A global three-dimensional transport/chemistry model of the troposphere has been applied to simulate changes in the chemical composition of the troposphere since pre-industrial times. Calculated increases of tropospheric O3 have been evaluated with a radiative transfer model. Our calculations confirm earlier studies that the combined effects of anthropogenic NOx, CO and CH4 emissions cause a strong enhancement of O3 levels throughout the global troposphere, while this blend of emissions does not seem to have affected global average OH concentrations significantly. In fact, anthropogenic NOx induced photochemistry may have compensated for the strong OH reduction which would have resulted from anthropogenic CO and CH4 emissions alone.
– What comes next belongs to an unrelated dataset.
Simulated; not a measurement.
{"formula": "NaSnN", "space_group": "P6_3mc", "property": "one free layer's structure and bands, and the energy to peel it off the crystal", "method": {"name": "r²SCAN+rVV10", "program": "dft", "known_error": "In our tests its exfoliation energies lay within the wide scatter of measurements for three crystals and 35% under the one measurement for a fourth, the gaps of 11 monolayers were on average a fifth narrower than tunnelling spectra give on a substrate (which itself narrows them), and the ionisation energies of three dichalcogenides were within 0.15 eV of the usual values on a substrate, so that with the narrow gaps their affinities came out 0.4 to 0.6 eV too large, while wide-gap BN's ionisation energy was 1.5 eV too small."}, "notes": ["Those differ slightly, which adds to the error of any difference between the runs, and can by itself fail a check.", "Energies are for each Å² that the layer has in the crystal.", "A layer's two faces differ, and the crystal's layers all point one way, so the free layer's energy includes that of the field across it, which the crystal lacks.", "The layer is polar, so its ionisation energies and affinities are for its lower face and then its upper one, by the heights in its structure.", "The layer's values leave out spin–orbit coupling.", "The layer was relaxed with about 14 Å of vacuum between its images, keeping its symmetry, and wasn't tested for distortions or unstable vibrations. Its cell is converged to about 0.3% by its stress, with any steps made between relaxations in fixed cells.", "The space group and the ground state are the bulk crystal's, as are the sizes of the errors in the later notes, though their warnings about the method hold for the layer too.", "The remaining notes are on the crystal's structure and ground state.", "One of its competing phases is an azide, and r²SCAN makes azides too stable beside N₂. So an azide can seem stable though the real one would release energy by giving off N₂.", "The gap in r²SCAN+rVV10 is typically 20 to 30% too narrow, by our tests."], "caution": "Some of these results are doubtful; see the notes after them.", "values": {"exfoliation_energy_meV_per_Å2": 111.3, "exfoliation_energy_meV_per_atom": 354, "layer_band_gap_eV": 0.11, "layer_gap_is_direct": false, "layer_least_direct_gap_eV": 1.15, "layer_valence_top_at": "K", "layer_conduction_bottom_at": "Γ", "layer_ionisation_energy_eV": [2.06, 5.66], "layer_electron_affinity_eV": [1.95, 5.54], "layer_step_in_vacuum_level_eV": 3.6, "layer_magnetic_order": "none", "layer_thickness_between_outermost_nuclei_Å": 2.47, "layer_strain_when_freed_percent": 1.9, "layer_spacing_in_the_crystal_Å": 5.4, "shortest_contact_between_layers_Å": 3.36}, "structure": {"free_layer": {"layer_group_in_its_standard_setting": "p3m1", "cell": {"a": 3.384, "b": 3.384, "gamma": 120.0}, "columns": ["element", "x", "y", "height_Å"], "atoms": [["Na", 0.6667, 0.3333, -1.234], ["Sn", 0.0, 0.0, 1.234], ["N", 0.3333, 0.6667, 0.061]], "relaxed_in": "r²SCAN+rVV10"}, "bulk_crystal": {"cell": {"a": 3.32, "c": 10.806}, "sites": [["Na", "2b", "1/3", "2/3", 0], ["Sn", "2a", 0, 0, 0.2443], ["N", "2b", "1/3", "2/3", 0.6456]], "relaxed_in": "r²SCAN+rVV10", "starting_structure": "a measured one from the Crystallography Open Database"}}, "ground_state": {"method": "r²SCAN+rVV10", "program": "dft", "energy_above_hull_meV_per_atom": 0, "magnetic_order": "none"}, "notes_on_the_results": {"notes": ["Where the edges lie is less sure than the gap, since other valleys may come close.", "The layer's gap in HSE06 isn't given, since that is set up only for a layer with a gap of its own whose two faces' vacuum levels differ by under 0.5 eV.", "In the DFT code's r²SCAN+rVV10, with no dipole correction, the layer's gap is 0.31 eV with spin–orbit coupling and 0.31 eV without. Without the dipole correction, the field of the layer's images can move both these results, so neither can be set against the 0.11 eV that it has with that correction.", "The gap with spin–orbit coupling isn't given as a value, since its run lacks a dipole correction.", "The free layer's field may be why its gap is narrower than the crystal's. Its two edges would then lie towards opposite faces, and light might be only weakly absorbed between them. Neither was calculated.", "The shortest contact between the crystal's layers is Na–Sn, which may be partly a chemical bond, unlike those in the van der Waals crystals of our tests."]}, "run_times": {"this_property": ["r²SCAN+rVV10 single point, 8 runs: from 6 s (3 atoms, 49 k-points, cell with vacuum) to 12 s (6 atoms, 147 k-points) on 4 vCPUs (AMD EPYC), summing to 69 s.", "r²SCAN+rVV10 relaxation in a fixed cell (3 atoms, 49 k-points, cell with vacuum, 6 steps): 48 s on 4 vCPUs (AMD EPYC).", "r²SCAN+rVV10 relaxation in a fixed cell, 2 runs (3 atoms, 49 k-points, cell with vacuum, 5 steps): 8 to 9 s each on 4 vCPUs (AMD EPYC).", "r²SCAN+rVV10 single point with band energies, 4 runs (3 atoms, 81 k-points, cell with vacuum): from 8 s (bands at 9 k-points) to 16 s (bands at 103 k-points) on 4 vCPUs (AMD EPYC), summing to 47 s.", "r²SCAN+rVV10+SOC single point with band energies (3 atoms, 144 k-points, bands at 12 k-points): 16 s on 4 vCPUs (AMD EPYC).", "Together these used 13 vCPU-minutes."]}}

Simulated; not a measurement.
{"formula": "BaHo2ZnO5", "space_group": "Pnma", "property": "relaxed structure and ground state", "method": {"name": "r²SCAN+D4", "program": "our DFT code", "in_general": "The crystal is relaxed with density functional theory in our DFT code, a plane-wave PAW code, using r²SCAN+D4, with spin. That is r²SCAN, a meta-GGA functional, with the D4 correction for dispersion forces. DFT starts from a learned potential's guess (PET-MAD or PET-OMat) where that lies near the starting structure, and from the starting structure too where the guess goes far. A few collinear magnetic orders are tried wherever a moment survives, and the relaxation keeps the starting symmetry unless such an order lowers it. All this is at 0 K, for perfectly ordered crystals, without zero-point energy, spin–orbit coupling or a Hubbard U. D4 adds an attraction between pairs of atoms, whose strength goes by their elements, their numbers of neighbours and their estimated charges, and a term for triples. For many elements the pairs' strength can change abruptly with the number of neighbours, which put steps of up to 40 meV per atom in the energies of their measured crystals as we scaled the cells. Such steps turned up with Be, Na, Mg, K, Ca, Cr, Mn, Fe, Co, Ni, Rb, Sr, Tc, Ru, Pd, In, Sn, Cs, Ba, Eu, Re, Os, Tl and Pb, though seldom with some of them. Smaller ones, of up to about 7 meV per atom, also turned up with some of the other elements, most often Mo and W.", "caveats": ["Holding 4f in the core leaves false steps in formation energy. Beyond La's own error against measurement, our sesquioxides in plain r²SCAN are bound too weakly by 0.4 eV for each Pr, 0.25 for Nd and 0.1 for Sm, and too strongly by up to 0.1 for Tb to Er and 0.2 for Tm.", "The steps are smaller in alloys. The energy above competing phases mostly cancels these steps. A frozen 4f shell overstates the lanthanides' contraction. In our r²SCAN tests against measured cells, insulators' volumes were typically 2% too large with Pr or Nd and 1 to 2% too small with Dy to Tm, against 0.5% too large with Y, La or Lu.", "Our PAW files hold the 4f electrons of Ho in the core, as those of a trivalent ion, so its 4f moments and levels are left out unless a method treats that shell by name."]}, "notes": ["Ho is calculated as trivalent, with its 4f electrons held in the core, so their moment and levels are left out. Its PAW file is pslibrary's, regenerated by Quantum ESPRESSO 7.5's atomic code with an added f projector that was set by agreement with VASP.", "Holding 4f in the core leaves false steps in formation energy. Beyond La's own error against measurement, our sesquioxides in plain r²SCAN are bound too weakly by 0.4 eV for each Pr, 0.25 for Nd and 0.1 for Sm, and too strongly by up to 0.1 for Tb to Er and 0.2 for Tm. Gd's and Lu's, with 4f in the valence, are 0.15 and 0.2 too weak on that scale. The steps are smaller in alloys. The energy above competing phases mostly cancels these steps. A frozen 4f shell overstates the lanthanides' contraction. In our r²SCAN tests against measured cells, insulators' volumes were typically 2% too large with Pr or Nd and 1 to 2% too small with Dy to Tm, against 0.5% too large with Y, La or Lu.", "The dispersion term of r²SCAN+D4 can change abruptly with an atom's number of neighbours. As we scaled measured crystals' cells, this put steps of up to 10 meV per atom in the energies of some with Ba. We didn't check this crystal or its elements' references for such a step. One could make its cell and energy wrong."], "structure": {"cell": {"a": 12.24, "b": 5.67, "c": 7.009}, "sites": [["Ba", "4c", 0.1003, 0.25, 0.0777], ["Ho", "4c", 0.2078, 0.25, 0.6209], ["Ho", "4c", 0.4255, 0.25, 0.9008], ["Zn", "4c", 0.3491, 0.25, 0.3091], ["O", "4c", 0.3989, 0.25, 0.5759], ["O", "8d", 0.0656, 0.5021, 0.6655], ["O", "8d", 0.2246, 0.0008, 0.3598]], "relaxed_in": "r²SCAN+D4", "starting_structure": "a measured one from the Crystallography Open Database", "before_relaxation": {"space_group": "Pnma", "cell": {"a": 12.348, "b": 5.714, "c": 7.074}, "sites": [["Ba", "4c", 0.0997, 0.25, 0.0765], ["Ho", "4c", 0.208, 0.25, 0.6201], ["Ho", "4c", 0.4256, 0.25, 0.8995], ["Zn", "4c", 0.3504, 0.25, 0.3099], ["O", "4c", 0.4029, 0.25, 0.577], ["O", "8d", 0.0719, 0.503, 0.6618], ["O", "8d", 0.2218, 0.004, 0.3447]]}}, "values": {"volume_Å3_per_atom": 13.51, "density_g_per_cm3": 8.36, "formation_energy_eV_per_atom": -3.258, "band_gap_eV": 3.65, "least_direct_gap_eV": 3.65, "magnetic_order_without_4f_moments": "none"}, "measured": ["Measured at an unlisted temperature: a = 12.348 Å, b = 5.714 Å and c = 7.074 Å (Nakamura et al., Journal of the Ceramic Society of Japan 126, 292, 2018; COD 1549363). The relaxed volume is 2.5% smaller. In the measured cell, the relaxed fractional coordinates put every atom within 0.12 Å of its measured place."], "notes_on_the_results": {"notes": ["Relaxed BaHo₂ZnO₅: space group Pnma, 36 atoms in the primitive cell, 13.51 Å³ per atom, 8.36 g/cm³", "Neighbours: Ba has 11 O at 2.69 to 3.25 Å and 1 Zn at 3.18 Å. Ho1 and Ho2 have 7 O at 2.27 to 2.36 Å and 1 Zn at 2.79 to 3.01 Å. Zn has 5 O (1 at 1.97, 2 at 2.02 and 2 at 2.11 Å) and 2 Ho at 2.79 and 3.01 Å [ZnO₅ square pyramid]. O1 has 1 Zn at 1.97 Å, 2 Ho at 2.30 and 2.36 Å and 3 Ba (1 at 2.69 and 2 at 2.83 Å). O2 and O3 have 1 Zn at 2.02 to 2.11 Å, 3 Ho at 2.27 to 2.35 Å and 2 Ba at 2.87 to 3.25 Å. The shortest Ho–Ho distance is 3.31 Å, Ba–Ho 3.46 Å and Ba–Ba 3.91 Å.", "Formation energy: −3.258 eV per atom, from bcc Ba (space group Im-3m), hcp Ho (space group P6_3/mmc, with weak ferromagnetic 5d moments in r²SCAN+D4), hcp Zn (space group P6_3/mmc) and O₂ molecules.", "Magnetism: no moments survive from a start with parallel spins. Ho's 4f moment is left out, since its 4f electrons are held in the core.", "Band gap (r²SCAN+D4): 3.65 eV, direct, at Γ."]}, "run_times": {"this_calculation": ["The learned potential PET-OMat, first guess at the structure, which DFT may not use (36 atoms): 9 s on 4 vCPUs (AMD EPYC).", "Our DFT code, r²SCAN+D4 single point, 2 runs (36 atoms): 9 s (24 k-points, spin-polarised) and 65 s (80 k-points) on 16 vCPUs (AMD EPYC).", "Our DFT code, r²SCAN+D4 relaxation (36 atoms, 24 k-points, 5 steps): 16 s on 16 vCPUs (Intel Xeon).", "Our DFT code, r²SCAN+D4 single point with band energies (36 atoms, 24 k-points, bands at 60 k-points): 18 s on 16 vCPUs (AMD EPYC).", "Our DFT code, r²SCAN+D4 single point with band energies (36 atoms, 24 k-points, bands at 4 k-points): 18 s on 4 vCPUs (AMD EPYC).", "Together these used 31 vCPU-minutes."]}}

Our model simulations suggest that during the past 1.5 Century net photochemical 03 formation in the global troposphere has changed sign, from -87 Tg/yr to 427 Tg/yr, caused mostly by anthropogenic emissions in the mid- latitude northern hemisphere and to a lesser extent by biomass burning emissions in the tropics. We calculate that the global O3 burden in the troposphere has increased by a factor of 1.7, the CO burden by a factor of 2.5 and that of H2O2 by a factor of 2. Preliminary calculations suggest that the global mean radiative forcing of climate by increasing tropospheric O3 is 0.55 W/m2 for the month July, maximizing in the mid-latitude northern hemisphere, and 0.44 W/m2 for January; the annual average, about 0.5 W/m2, is approximately one third of the radiative forcing by increasing CO2.